6..Write the difference between the Pages
and Paging?
The virtual
address space is composed of pages. The system
architecture and
machine type
determine the size of a page, which is fixed; typical sizes include 4 KB (for
32-bit systems), and 8 KB (for 64-bit systems).* Pages are either valid or
invalid.
A valid page is associated with a page
in physical memory, or some secondary backing storage, such as a swap partition
or a file on disk. An invalid page is not associated with anything and
represents an unused, unallocated piece of the address space.
Accessing such
a page causes a segmentation violation. The address space is not necessarily contiguous. While linearly addressed, it
contains plenty of unaddressable gaps.
7..What is memory region?
The kernel
arranges pages into blocks that share certain properties, such as access permissions.
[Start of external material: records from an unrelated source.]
First-principles data

am-InGaZnO4, O atom (bonded to 3 In and 1 Zn; 3.03 Å from the defect) at an O vacancy (charge +2; the missing O was bonded to 1 In, 1 Ga and 2 Zn; nearest metals Zn at 2.2 Å, Zn at 2.4 Å, In at 2.4 Å, Ga at 3.0 Å and In at 3.6 Å) by r²SCAN (remark: not checked against measurements; a learned potential made the glass; includes a lasting rearrangement of the glass; without the cell's charged background, about 0.2 eV higher per unit of positive charge; with the core hole its sign may differ) -> initial-state O 1s core-level binding energy shift relative to the O average in the defect-free film -0.37 eV, initial-state oxygen 1s core-electron binding energy minus that of the same atom without the defect 0.03 eV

DFT results

Compound & Symmetry & Case & Theory & Remark & Surface energy γ [J/m^2] \\
\hline
La7Mo7O30 & R-3 & (11-20) surface & r2SCAN+U & - & 0.47 \\
AgHg6InSi4O4F24 & P1 & (110) surface & r2SCAN meta-GGA & may be polar & 0.51 \\
Y3GeO7 & C2221 & (011) surface & r2SCAN meta-GGA & - & 0.86 \\
Ta4H3 & I-43d & (110) surface & r2SCAN meta-GGA & - & 2.09 \\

Calculated properties

## strontium indate (Pnma, orthorhombic)
r2SCAN results
B0: 147 GPa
Simulation summary

Formula; Space group; Method; V/N [Å3/atom]
NiCuAl4; P-3m1; GGA-PBEsol; 14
Computed values

| formula | space group | functional | remark | calculated absorption onset energy minus bandgap [eV] | absorption threshold for vertical transitions at α = 10 μm⁻¹ [eV] | linear absorption coefficient (direct transitions, 589 nm) [per μm] | theoretical maximum power conversion efficiency of a 0.5 μm thick solar cell from direct absorption [%] |
|---|---|---|---|---|---|---|---|
| Rb2PrDyTe4 | P2/m | r2SCAN+rVV10 shifted to the HSE06 gap | 4f levels left out | 0.72 | 2.78 | 0.11 | 9.9 |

Computed values

Crystal  Symmetry  System  Functional  Remark  Result
triclinic O₆ScV₂  P-1  double counting: following, bands: r2scan, kelvin: 600, wavelength: 633  r²SCAN+DMFT at 600 K with no U on the anions  -  633 nm optical reflectivity within DMFT 16 %; DMFT absorption coefficient at 633 nm 1.0 per μm; photon energy at which an insulator's DMFT absorption coefficient reaches 5 μm⁻¹ 0.7 eV; solar-weighted absorptance of the 200-nm-thick insulator film from dynamical mean-field theory 48 %
rhombohedral F₆NiRu  R-3  double counting: following, bands: r2scan, kelvin: 1000, wavelength: 633  r²SCAN+DMFT at 1000 K with no U on the anions  -  633 nm optical reflectivity within DMFT 8 %; DMFT absorption coefficient at 633 nm 1.2 per μm; photon energy at which an insulator's DMFT absorption coefficient reaches 5 μm⁻¹ 3.2 eV; solar-weighted absorptance of the 200-nm-thick insulator film from dynamical mean-field theory 21.8 %
orthorhombic CuNa₂O₂  Cmc2₁  double counting: fixed, bands: r2scan, kelvin: 600, wavelength: 633  r²SCAN+DMFT at 600 K with no U on the anions and a fixed double counting  as a metal, which may be false  633 nm optical reflectivity within DMFT 13 %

These blocks are called memory regions, segments, or mappings.
8..How
to allocate dynamic memory?
Memory also
comes in the form of automatic and static variables, but the foundation of any
memory management system is the allocation, use, and eventual return of dynamic
memory. Dynamic memory is allocated at runtime, not compile time, in sizes
that may be unknown until the moment of allocation
9..How to free the dynamic memory?
Automatic
allocations, which are automatically reaped when the stack
unwinds,
dynamic allocations are permanent parts of the process’ address space until they
are manually freed
10..How to allocate the aligned memory?
Most part, the
compiler and the C library transparently handle alignment
concerns. POSIX
decrees that the memory returned via malloc( ), calloc( ), and
realloc( ) be
properly aligned for use with any of the standard C types. On Linux,
these functions
always return memory that is aligned along an 8 byte boundary on 32-bit systems
and a 16 byte boundary on 64-bit systems.